The May 2026 surge is part of a sharp acceleration that began in March, Kovalenko noted, with each of the past three months setting fresh records.
Ukraine's "Logistics lockdown" campaign in action
The Ukrainian Ministry of Defense and General Staff formalized the campaign on 27 May, announcing a $113 million program to channel funds directly to brigades hitting Russian logistics, depots, equipment, and command posts at operational depth.
Western analysts have called the result the most significant operational development of the past week: Australian military strategist Mick Ryan, in his 31 May Substack titled "Highway to Hell," wrote that the program "has entered a new phase of scale and ambition."

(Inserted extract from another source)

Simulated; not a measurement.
{"formula": "FeTa3(PO4)6", "space_group": "R3", "property": "surface energy and band edges", "of": {"face": "(1 1 -2 0)", "terminations": ["4 O, with P at 0.88 Å and 2 P at 1.51 Å beneath it as cut", "4 O, with P at 0.81 Å and P2O2 at 1.56 Å beneath it as cut"]}, "method": {"name": "r²SCAN+U (U = 2.5 eV on Fe) on a slab, with HSE06 for the band edges that are marked so", "program": "dft"}, "notes": ["The cut isn't flat, but goes round some atoms.", "The cut breaks 5.4 Ta–O (1.94 to 1.98 Å) and 1.8 Fe–O (1.98 to 2.01 Å) bonds per nm², for the two new faces together.", "The slab's two sides differ, so its energy and stress are their means, and any pair of numbers is in the order of the terminations.", "With a U, the d or f electrons at a face may have several states, and no other was sought.", "The slab is bare and stoichiometric. A learned potential (PET-OMat) chose its cut and starting positions, from which r²SCAN+U relaxed it, with its middle held.", "The values leave out spin–orbit coupling.", "The remaining notes are on the crystal's structure and ground state.", "In our tests on oxides, the gap in r²SCAN with a U missed measured ones by 0.5 eV on average, and was about as often too wide as too narrow.", "r²SCAN+U can choose the wrong magnetic order, or give one to a crystal that really has none."], "caution": "Some of these results are doubtful; see the notes after them.", "structure": {"cell": {"a": 8.631, "c": 22.273}, "sites": [["Fe", "3a", 0, 0, 0.001], ["Ta", "3a", 0, 0, 0.2174], ["Ta", "3a", 0, 0, 0.5004], ["Ta", "3a", 0, 0, 0.7157], ["P", "9b", 0.0029, 0.2803, 0.1065], ["P", "9b", 0.0039, 0.717, 0.6092], ["O", "9b", 0.0119, 0.8229, 0.5525], ["O", "9b", 0.0169, 0.824, 0.2669], ["O", "9b", 0.0473, 0.2086, 0.7636], ["O", "9b", 0.0537, 0.21, 0.0534], ["O", "9b", 0.1512, 0.4749, 0.1185], ["O", "9b", 0.1756, 0.7179, 0.6171], ["O", "9b", 0.1614, 0.4717, 0.8309], ["O", "9b", 0.1753, 0.711, 0.3296]], "relaxed_in": "r²SCAN+U (U = 2.5 eV on Fe)", "starting_structure": "a guess, made by putting other elements into another crystal's structure, and relaxing or resizing it with learned potentials", "slab": {"atoms": 170, "thickness_A": 21.6, "surface_cell": {"a": 8.94, "b": 12.43, "gamma": 87.2}}}, "values": {"mean_surface_energy_J_per_m2": null, "ionisation_energy_eV": null, "electron_affinity_eV": null}, "ground_state": {"method": "r²SCAN+U", "program": "dft", "energy_above_hull_meV_per_atom": 0, "magnetic_order": "ferromagnetic", "kind_of_order_is_decided_in_this_method": false}, "notes_on_the_results": {"notes": ["The slab, or the cell that it's set against, may not have kept the crystal's state of spins and orbitals, since the slab has under a quarter of that cell's gap. So its figures are unreliable, and none is given as a value.", "The remaining notes are on the crystal's structure and ground state.", "The magnetic order is undecided, since the lowest states are too close to rank with confidence. The spins lie 8.6 Å or more apart and hardly couple, so they would be paramagnetic at all but the lowest temperatures."], "on_the_method": {"known_error": "None applies, since it gives no value."}}, "run_times": {"this_property": ["The learned potential PET-OMat, first guess at the structure, which DFT may not use (34 atoms): 11 s on 4 vCPUs (Intel Xeon).", "The learned potential PET-OMat, screening and relaxations of candidate slabs, 7 runs: from 8 s (at most 96 atoms) to 16 min (at most 200 atoms, 11 faces) on 16 vCPUs (AMD EPYC), summing to 33 min.", "r²SCAN+U single point, 26 runs (spin-polarised): from 37 s (34 atoms, 36 k-points) to 44 min (102 atoms, 49 k-points, cell with vacuum) on 16 vCPUs (Intel Xeon), summing to 5.8 h.", "r²SCAN+U single point, 4 runs (170 atoms, 35 k-points, spin-polarised, cell with vacuum): 32 to 55 min each on 32 vCPUs (Intel Xeon), summing to 2.7 h.", "r²SCAN+U relaxation in a fixed cell, 7 runs (spin-polarised, cell with vacuum): from 3.7 min (68 atoms, 4 k-points, 11 steps) to 28 min (102 atoms, 25 k-points, 8 steps) on 16 vCPUs (Intel Xeon), summing to 1.8 h.", "r²SCAN+U relaxation in a fixed cell (170 atoms, 15 k-points, spin-polarised, cell with vacuum, 8 steps): 27 min on 32 vCPUs (Intel Xeon).", "r²SCAN+U single point with band energies, 2 runs (spin-polarised, cell with vacuum): 31 min (170 atoms, 12 k-points, bands at 17 k-points) and 32 min (102 atoms, 49 k-points, bands at 20 k-points) on 16 vCPUs (Intel Xeon).", "r²SCAN+U single point with band energies (34 atoms, 16 k-points, bands at 1 k-point, spin-polarised): 39 s on 4 vCPUs (Intel Xeon).", "r²SCAN+U single point with band energies (170 atoms, 35 k-points, bands at 17 k-points, spin-polarised, cell with vacuum): 42 min on 32 vCPUs (Intel Xeon).", "HSE06 single point with band energies (34 atoms, 16 k-points, bands at 3 k-points, spin-polarised): 3.8 min on 16 vCPUs (Intel Xeon).", "HSE06 single point, 2 runs (spin-polarised, cell with vacuum): 13 min (102 atoms, 4 k-points) and 18 min (68 atoms, 9 k-points) on 16 vCPUs (Intel Xeon).", "HSE06 single point (102 atoms, 6 k-points, spin-polarised, cell with vacuum): 19 min on 32 vCPUs (Intel Xeon).", "Together these used 290 vCPU-hours.", "These runs were for 6 cuts of its faces together."]}}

What 483 vehicles look like on the ground
The destruction is visible in occupied southern Ukraine. On 31 May, residents of occupied Mariupol reported that Russia had closed the Mangush-Berdiansk highway, diverting traffic onto a jammed coastal alternative via Urzuf.
The day before, Ukraine's Main Intelligence Directorate (HUR) released footage of drone strikes on Russian fuel tankers, trucks, and a trailer along the Crimea–Donetsk corridor between Berdiansk, Melitopol, and Dzhankoi, Euromaidan Press reported on 29 May.
The 412th Nemesis Brigade has separately announced a "massive hunt" on Russian logistics in the south using strike "wings" developed in cooperation with the manufacturer.